### EXERCISE PASSAGE:
######
Forget it, it was my CVS that was out of sync... It builds now...

D.

According to David Bateman <address@hidden> (on 11/10/04):
> John,
> 
> There appears to be a problem with the CVS, as trying to build this
> I get error on linking liboctinterp.so. These are of the form
> 
> ../src/liboctinterp.so: undefined reference to 
> `operator==(octave_int<unsigned long long> const&, octave_int<signed char> 
> const&)'
> ../src/liboctinterp.so: undefined reference to 
> `operator<=(octave_int<unsigned long long> const&, octave_int<short> const&)'
> ../src/liboctinterp.so: undefined reference to `operator>=(octave_int<signed 
> char> const&, octave_int<unsigned> const&)'
> 
> and lots more like it... Is there a file missing from the CVS? Or maybe
> its me that is out of sync and I should do a clean CVS checkout..
> 
> Cheers
> David
> 
> 
> According to John W. Eaton <address@hidden> (on 11/10/04):
> > On  9-Nov-2004, I wrote:
> > 
> > | On  5-Nov-2004, I wrote:
> > | 
> > | |   * Things like [int32(1), int16(1)] will fail.  Concatenation
> > | |     operations like this should return an object of the smaller type
> > | |     (int16 in this case).
######
### YOUR GOAL:
According to the quoted note in the email exchange, what type of object should the concatenation [int32(1), int16(1)] return?

### INFORMATION SUPPLIED:
######
We ran LAK on r2SCAN geometries on an O atom (bonded to 1 In and 2 Ga; 2.70 Å from the defect) at interstitial H (charge -1; as H on metal; nearest metals Ga at 1.7 Å, Ga at 1.8 Å, Ga at 2.5 Å, In at 2.8 Å and Ga at 3.2 Å) in amorphous InGaZnO4 (cooled at 270 K/ps) (remark: such values missed their lab check; a learned potential made the glass; usually not the lowest form at this charge; includes a lasting rearrangement of the glass) and found that its ¹⁷O quadrupolar coupling constant C_Q is 4.94 MHz.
######
### OUTPUT OF THE TASK:
An object of the smaller type, int16.